Now if I calculate by hand $\phi^*(\iota(N)dx\wedge dy\wedge dz)$ I get \begin{align} &\phi^*(-xdy\wedge dz-y dx\wedge dz-\sqrt{1-x^2-y^2}dx\wedge dy)\\ &=-(-x)dy\wedge\left(\frac{x}{\sqrt{1-x^2-y^2}}dx+\frac{y}{\sqrt{1-x^2-y^2}}dy\right)\\ &\qquad-yd(-x)\wedge\left(\frac{x}{\sqrt{1-x^2-y^2}}dx+\frac{y}{\sqrt{1-x^2-y^2}}dy\right)\\ &\qquad-\sqrt{1-x^2-y^2}d(-x)\wedge dy\\ &=\left(\frac{-x^2}{\sqrt{1-x^2-y^2}}+\frac{y^2}{\sqrt{1-x^2-y^2}}+\sqrt{1-x^2-y^2}\right)dx\wedge dy \end{align}

so $\int_{S^2_-}\iota(N)dx\wedge dy\wedge dz=\int_{A}\phi^*(\iota(N)dx\wedge dy\wedge dz)=\int_A \frac{1-2x^2}{\sqrt{1-x^2-y^2}}dxdy$.

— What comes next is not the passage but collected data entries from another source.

Computed values

Calculations on Fdd2 PdF4(010) on C2/m Lu2Si2O7(110) with r2SCAN+rVV10 yield a work of separation of 0.890 J m⁻², a shortest nearest-neighbour distance across the interface of 2.24 Å and an interfacial dipole energy of 2.75 eV.
With r2SCAN+rVV10 with HSE06 band edges, we obtain for the hexagonal PbI$_{2}$(0001) [4H polytype]/trigonal PtS$_{2}$(0001) heterojunction a band offset VBM(PbI$_{2}$) − VBM(PtS$_{2}$) of -0.619 eV and a band offset CBM(PbI$_{2}$) − CBM(PtS$_{2}$) of 0.380 eV.
Calculations on the tetragonal PdS(001)/cubic GeTe(100) heterojunction with r2SCAN+rVV10 with HSE06 band edges yield a band offset VBM(PdS) − VBM(GeTe) of -1.37 eV and a band offset CBM(PdS) − CBM(GeTe) of -0.773 eV.
Calculations on hexagonal TaS$_{2}$(0001)/cubic Cu(111), coincidence cell 2 with r2SCAN+rVV10 yield a work of separation of 1.63 J m⁻², a shortest nearest-neighbour distance across the interface of 2.22 Å and a contact potential of 1.16 eV.
Calculations on trigonal Ni$_{8}$SiP$_{2}$ in P-3 with r2SCAN meta-GGA yield a volume of 10.6 A^3/atom.
Calculations on R-3m SmSI(0001) on P-31m InSiTe3(0001) with r2SCAN+rVV10 yield a work of separation of 0.179 J m⁻², a shortest nearest-neighbour distance across the interface of 3.88 Å and an interfacial dipole energy of -0.0674 eV.
Calculations on the (111) face of full-Heusler Fe$_{2}$MnGe with r2SCAN meta-GGA yield an E$_{surf}$ of 1.71 J m⁻².
Calculations on the orthorhombic Tl$_{2}$BeF$_{4}$(001)/tetragonal CdZnTe$_{2}$(100) [zincblende (110)] heterojunction with r2SCAN+rVV10 with HSE06 band edges yield a band offset VBM(Tl$_{2}$BeF$_{4}$) − VBM(CdZnTe$_{2}$) of -2.22 eV and a band offset CBM(Tl$_{2}$BeF$_{4}$) − CBM(CdZnTe$_{2}$) of 1.32 eV.
With r2SCAN+rVV10, we obtain for Pnma Mg2SiO4(101) on Pm-3m BaSnO3(100) a work of separation of 2.26 J m⁻², a shortest nearest-neighbour distance across the interface of 1.98 Å and an interfacial dipole energy of -0.972 eV.
With r2SCAN+rVV10, we obtain for tetragonal MoO$_{2}$(100)/cubic CdSe(110) (remark: this method failed a lab check: work of separation) a work of separation of 0.594 J m⁻².
With r2SCAN+rVV10, we obtain for Pa-3 PdAs2(100) on P63/mmc YCuO2(11-22) (remark: this method failed a lab check: work of separation) a work of separation of 1.06 J m⁻².
Calculations on the rhombohedral NiCl$_{2}$(0001)/cubic Si(111) heterojunction, coincidence cell 2 with r2SCAN+rVV10 with HSE06 band edges yield a band offset VBM(NiCl$_{2}$) − VBM(Si) of -2.46 eV and a band offset CBM(NiCl$_{2}$) − CBM(Si) of 0.657 eV.
With r2SCAN+rVV10, we obtain for tetragonal RuO$_{2}$(100)/orthorhombic CaTiO$_{3}$(001) (remark: this method failed a lab check: work of separation) a work of separation of 1.84 J m⁻².
Calculations on rhombohedral PdCoO$_{2}$(01-15)/hexagonal CdSe(10-10) with r2SCAN+rVV10 yield a shortest nearest-neighbour distance across the interface of 2.26 Å and an interfacial dipole energy of -0.358 eV.
Calculations on P6/mmm YSi2(10-11) on C2/m Zn2V2O7(110) with r2SCAN+rVV10 (remark: this method failed a lab check: work of separation) yield a work of separation of 1.15 J m⁻².
With r2SCAN+rVV10 with HSE06 band edges, we obtain for 1L ZrS$_{2}$ supported on RuAl(110) (remark: the sheet didn't stay whole; this method failed a lab check: a barrier's change between two contacts, against spectra) an n-type barrier height of 0.595 eV and a p-type barrier height of 1.39 eV.
With r2SCAN+rVV10, we obtain for cubic K$_{2}$O(111)/monoclinic La$_{2}$SiO$_{5}$(100) a work of separation of 0.921 J m⁻², a shortest nearest-neighbour distance across the interface of 2.28 Å and an interfacial dipole energy of -2.17 eV.
With r2SCAN+rVV10 with HSE06 band edges, we obtain for the monoclinic Cu$_{2}$SiSe$_{3}$(010)/tetragonal CuGaSe$_{2}$(110) heterojunction a band offset VBM(Cu$_{2}$SiSe$_{3}$) − VBM(CuGaSe$_{2}$) of 0.380 eV and a band offset CBM(Cu$_{2}$SiSe$_{3}$) − CBM(CuGaSe$_{2}$) of 0.430 eV.
Calculations on the orthorhombic Ca$_{2}$Al$_{2}$O$_{5}$(110)/cubic MgS(100) heterojunction with r2SCAN+rVV10 with HSE06 band edges yield a band offset VBM(Ca$_{2}$Al$_{2}$O$_{5}$) − VBM(MgS) of 0.717 eV and a band offset CBM(Ca$_{2}$Al$_{2}$O$_{5}$) − CBM(MgS) of 2.17 eV.
Calculations on trigonal Fe$_{7}$GaAl$_{4}$ in P-3m1 with r2SCAN meta-GGA yield a volume of 12.6 A^3/atom.
With HSE06+SOC, we obtain for the ZnSe$_{0.6875}$Te$_{0.3125}$–In$_{0.5}$Ga$_{0.5}$P heterointerface grown on In$_{0.625}$Ga$_{0.375}$P(110) a band offset VBM(ZnSe$_{0.6875}$Te$_{0.3125}$) − VBM(In$_{0.5}$Ga$_{0.5}$P) of 0.0190 eV, a calculated band gap E$_{g}$ of ZnSe$_{0.6875}$Te$_{0.3125}$ of 1.88 eV and a calculated band gap E$_{g}$ of In$_{0.5}$Ga$_{0.5}$P of 1.78 eV.
Calculations on C2/m Gd3BiO3(001) on Fd-3m Si(111), fit 2 with r2SCAN+rVV10 yield a shortest nearest-neighbour distance across the interface of 2.96 Å.
With r2SCAN+rVV10 with HSE06 band edges, we obtain for hexagonal ScB$_{2}$(11-20)/cubic FeS$_{2}$(100) (remark: this method failed a lab check: a barrier's change between two metals on one substrate) an n-type barrier height of 0.313 eV and a p-type barrier height of 1.93 eV.
With HSE06+SOC, we obtain for the In$_{0.375}$Al$_{0.4375}$Ga$_{0.1875}$As–In$_{0.375}$Ga$_{0.625}$As heterointerface grown on InP(001) a band offset CBM(In$_{0.375}$Ga$_{0.625}$As) − CBM(In$_{0.375}$Al$_{0.4375}$Ga$_{0.1875}$As) of -0.431 eV, a band offset VBM(In$_{0.375}$Al$_{0.4375}$Ga$_{0.1875}$As) − VBM(In$_{0.375}$Ga$_{0.625}$As) of -0.243 eV, a calculated band gap E$_{g}$ of In$_{0.375}$Al$_{0.4375}$Ga$_{0.1875}$As of 1.28 eV and a calculated band gap E$_{g}$ of In$_{0.375}$Ga$_{0.625}$As of 0.602 eV.
With r2SCAN+rVV10, we obtain for cubic Ni(110)/cubic CdS(110) (remark: this method failed a lab check: work of separation) a work of separation of 2.06 J m⁻².
With r2SCAN with HSE06 band edges, we obtain for K on top of InAlP$_{2}$(110) (remark: this method failed a lab check: a barrier's change between two contacts on one III–V crystal; this method failed a lab check: a barrier's change between two nitrides or other such compounds on Si or Ge) an n-type barrier height of 1.21 eV and a p-type barrier height of 1.02 eV.
Calculations on Fm-3m SrO(100) on I-43m Li3NbO4(100) with r2SCAN+rVV10 with HSE06 band edges yield a band offset VBM(SrO) − VBM(Li$_{3}$NbO$_{4}$) of 0.563 eV and a band offset CBM(SrO) − CBM(Li$_{3}$NbO$_{4}$) of -0.146 eV.
With r2SCAN+rVV10, we obtain for cubic ZrN(100)/cubic Cu(100) a work of separation of 2.23 J m⁻², a shortest nearest-neighbour distance across the interface of 2.26 Å and a contact potential of -2.58 eV.
With r2SCAN+rVV10 with HSE06 band edges, we obtain for Ccce AuSn4(010) on I4/mmm Ba2ZrO4(001) (remark: this method failed a lab check: a barrier's change between two metals on one substrate) an n-type barrier height of 1.75 eV and a p-type barrier height of 2.86 eV.
Calculations on tetragonal Zr$_{5}$Te$_{4}$(110)/hexagonal La(0001) with r2SCAN+rVV10 yield a work of separation of 1.53 J m⁻², a shortest nearest-neighbour distance across the interface of 3.07 Å and a contact potential of 0.200 eV.
With r2SCAN meta-GGA, we obtain for fergusonite yttrium orthoniobate in C2/c a volume of 12.3 A^3/atom. In the lab, YNbO4 (C2/c) shows a volume of 12.36 Å³/atom (diffraction).
Calculations on cubic Mg$_{2}$Ge(111)/rhombohedral YOF(0001) with r2SCAN+rVV10 yield a work of separation of 0.441 J m⁻², a shortest nearest-neighbour distance across the interface of 2.13 Å and an interfacial dipole energy of 1.16 eV.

At this point I know there is a mistake because last integral should be $\int_A \frac{1}{\sqrt{1-x^2-y^2}}dxdy$ but I really can't figure out where this mistake is.

Answer 1

Your $N$ is already pulled back. In the formula for the area $2$-form, i.e., $i(N)dx\wedge dy\wedge dz$, $N$ is of course given in the usual $\Bbb R^3$ coordinates. Thus, you have an extra $-1$ in the $dy\wedge dz$ term.

Answer 2

There's an extra minus sign in the definition of the normal vector field: it should be $$\mathbf{N}=\left(x,y,-\sqrt{1-x^2-y^2}\right).$$ Indeed, consider the point $(1,0,0)$ of the sphere, whose normal vector should be $(1,0,0)$ and not $(-1,0,0)$ since the normal vector by definition points outward and not inward. After fixing that, letting $$\gamma=\iota(\mathbf{N})(dx\wedge dy\wedge dz)=x\,dy\wedge dz - y\,dx\wedge dz -\sqrt{1-x^2-y^2}\,dx\wedge dy$$ be the area form, by definition $$Area(S^2_{-}) = \int_{[S^2_{-}]} \gamma = \int_A \phi^{\star}(\gamma)$$ where \begin{align*} \phi^{\star} (\gamma) &= -x\, dy \wedge \left( \frac{x}{\sqrt{1-x^2-y^2}}dx + \frac{y}{\sqrt{1-x^2-y^2}}dy \right) \\ & \ \ \ \ - y\, d(-x) \wedge \left( \frac{x}{\sqrt{1-x^2-y^2}}dx + \frac{y}{\sqrt{1-x^2-y^2}}dy \right) \\ &\ \ \ \ -\sqrt{1-x^2-y^2}\, d(-x)\wedge dy \\ &= \left(\frac{x^2}{\sqrt{1-x^2-y^2}} +\frac{y^2}{\sqrt{1-x^2-y^2}} +\sqrt{1-x^2-y^2}\right)\,dx\wedge dy \\ &= \frac{1}{\sqrt{1-x^2-y^2}}\,dx\wedge dy\end{align*} and you can then proceed as you intended to.